It seems that the Public Sector union members decide to tell the union leadership “Check’s in the mail!”. Imagine that – for all of the bluster of “Solidarity Forever!”, “Workers standing side by side!” and “Mighty, Mighty Union!”, as soon as these Union Members have the Freedom to decide “er, SHOULD I send that check in, now that the Government isn’t TAKING it from me automatically”?
More than two years after Scott Walker’s showdown with organized labor in Wisconsin, the official numbers for the state’s public sector union membership are in — and they are down. Way down.
You betcha! American Federation of State, County and Municipal Employees Council 40:
- 2011 – 31,730
- 2012 – 29,777
- 2013 – 20,488 now.
AFSCME Council 48:
- 2011 – 9,043 members
- 2012 – 6,046
- 2013 – 3,498
… Last year, the Wall Street Journal reported that statewide membership “fell to 28,745 in February from 62,818 in March 2011, according to a person who has viewed AFSCME’s figures.” A union official disputed the figures to me at the time but refused to provide their own numbers.
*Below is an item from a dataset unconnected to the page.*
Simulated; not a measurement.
{"formula": "CuZn2AlTe4", "space_group": "I-42m", "property": "point defect", "of": {"defect": "Co on Zn's site"}, "method": {"name": "DD-RSH-CAM supercell at one k-point, with the atoms held where r²SCAN+rVV10 left them after a search in PBEsol, and corrected for its size", "program": "VASP 6.6.1, with our DFT code for the band gap and the permittivities, and pydefect 0.10.1 for the correction", "known_error": "Only four levels of V to Ni in semiconductors were checked, which were 0.5 eV from measured ones on average and up to 1.2."}, "notes": ["Charges from +3 to −3 were calculated, in a supercell of 48 atoms whose images lie 11.3 Å apart. There, at one mean-value k-point, away from Γ, VASP relaxed 32 defect structures with PBEsol, and then, with r²SCAN+rVV10, the best at each charge that the defect held. A relaxation stops, often at its first step in the second functional, once it is predicted to gain under 4 meV more in the first or 8 meV in the second, and that gain is counted. One that runs out of steps may have up to 50 meV left. The size correction (after Kumagai and Oba) uses a static permittivity of 10.2 to 10.3 by axis.", "VASP then ran DD-RSH-CAM on four of the defect's structures and on the perfect cell, with the atoms held. Those are the states that were stable in r²SCAN or might become so, and the hybrid hasn't tested any other charge. The valence-band top is the perfect cell's highest level, moved by r²SCAN's step from its k-point to the true top, and the gap of 2.7 eV is DD-RSH-CAM's by our DFT code. These values leave out spin–orbit coupling, which narrows the ground state's gap by 0.18 eV. DD-RSH-CAM's share of exact exchange falls from 100% at short range to 12% at long range, which is the inverse of the crystal's electronic permittivity, and is half way between at 0.4 Å. In our tests DD-RSH-CAM gives Cu₂O its measured gap, but makes those of CuCl, CuBr and CuI 0.5 to 0.8 eV too wide.", "Where Co has a partly filled d or f shell, its levels are less sure, since its structures and spins are r²SCAN's, and a hybrid too can misplace such a shell.", "Only the nearest neighbours are listed, so longer bonds may be left out.", "The remaining notes are on the crystal's structure and ground state.", "r²SCAN+rVV10 puts Cu's and Ag's filled d levels too high, so such a compound's gap is typically 0.6 to 1.1 eV too narrow, and can close.", "With spin–orbit coupling a gap in r²SCAN+rVV10 is usually too narrow, so it needn't be nearer the real one than the gap without."], "values": {"host_band_gap_eV": 2.74, "stable_charges": [0, -1], "transition_levels": [{"charges": "0/-1", "above_valence_band_eV": 2.55, "below_conduction_band_eV": 0.19}]}, "structure": {"cell": {"a": 6.049, "c": 12.053}, "sites": [["Cu", "2a", 0, 0, 0], ["Zn", "4d", 0, 0.5, 0.25], ["Al", "2b", 0, 0, 0.5], ["Te", "8i", 0.2457, 0.2457, 0.1226]], "relaxed_in": "r²SCAN+rVV10", "starting_structure": "a calculated one from the Alexandria database"}, "ground_state": {"method": "r²SCAN+rVV10", "program": "our DFT code", "energy_above_hull_meV_per_atom": 0, "magnetic_order": "none"}, "notes_on_the_results": {"notes": ["As the Fermi level rises through the gap, the defect's charge goes from 0 to −1. (0/−1) lies 2.55 eV above the valence-band top and 0.19 eV below the conduction-band bottom. No positive state was found to be stable in the gap.", "Counting from the valence-band top, the study from r²SCAN+rVV10's energies, in HSE06's gap of 2.3 eV, has (0/−1) at 1.29 eV. That puts (0/−1) 0.97 eV below HSE06's conduction-band bottom.", "At a charge of 0, with three unpaired electrons and 97% of the atoms' spin on one Co, it has 4 Te at 2.59 Å, where Zn had 4 Te at 2.63 Å. At a charge of −1, with two unpaired electrons and 97% of the atoms' spin on one Co, it has 4 Te at 2.56 to 2.59 Å, where Zn had 4 Te at 2.63 Å.", "In DD-RSH-CAM some of the charge is in a band at a charge of +3 and −2, so those are left out."]}, "run_times": {"this_property": ["Our DFT code, r²SCAN DFPT permittivity and Born charges with their ground state (8 atoms, 75 k-points, 7×7×7 k-mesh for the density and further k-points of its own for the field's response): 41 s on 16 vCPUs (AMD EPYC).", "Our DFT code, RPA@r²SCAN dielectric matrix at one q-point with its ground state (8 atoms, 4 k-points, 920 empty bands, 150 eV screening cutoff): 17 s on 16 vCPUs (AMD EPYC).", "Our DFT code, DD-RSH-CAM single point (8 atoms, 75 k-points): 47 s on 16 vCPUs (AMD EPYC).", "Our DFT code, DD-RSH-CAM's screened stand-in single point with band energies (8 atoms, 75 k-points, bands at 4 k-points): 98 s on 16 vCPUs (AMD EPYC).", "Our DFT code, r²SCAN single point, 2 runs (8 atoms): 7 s (75 k-points) and 10 s (200 k-points) on 4 vCPUs (AMD EPYC).", "Our DFT code, r²SCAN single point with band energies, 3 runs (8 atoms, 75 k-points): from 7 s (bands at 13 k-points) to 11 s (bands at 49 k-points) on 4 vCPUs (AMD EPYC), summing to 27 s.", "Our DFT code, HSE06 single point with band energies (8 atoms, 75 k-points, bands at 4 k-points): 73 s on 16 vCPUs (AMD EPYC).", "Our DFT code, r²SCAN DFPT Γ-point phonons, permittivity and Born charges with their ground state (8 atoms, 75 k-points, 7×7×7 k-mesh for the density and further k-points of its own for the field's response): 34 s on 16 vCPUs (AMD EPYC).", "pydefect, finite-size charge corrections, 39 runs: 2 to 4 s each on 4 vCPUs, summing to 99 s.", "Its runs, timed or not, include those on the perfect crystal, and the semilocal search for the defect's structures."]}}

While Union leaders MAY have said that Right To Work was all about individual workers “freeloading” on the union agreements, it never was about that; instead, it was all about the money (and always will be). The message here and clear is that without the force of Government acting as the Public Sector Union’s collection agency, union bosses knew that individual workers would decide to keep their own money in their own pockets instead of sending it to the unions in gratitude for the union’s representation.
So, we all now see what a shame of what the “value add” is of unions when fully one third of the membership is saying “I can spend my money better for my benefit than the union can”. And that is the dirty secret that union bosses knew about and, therefore, continue to fight like crazy to keep more Right To Work states from happening.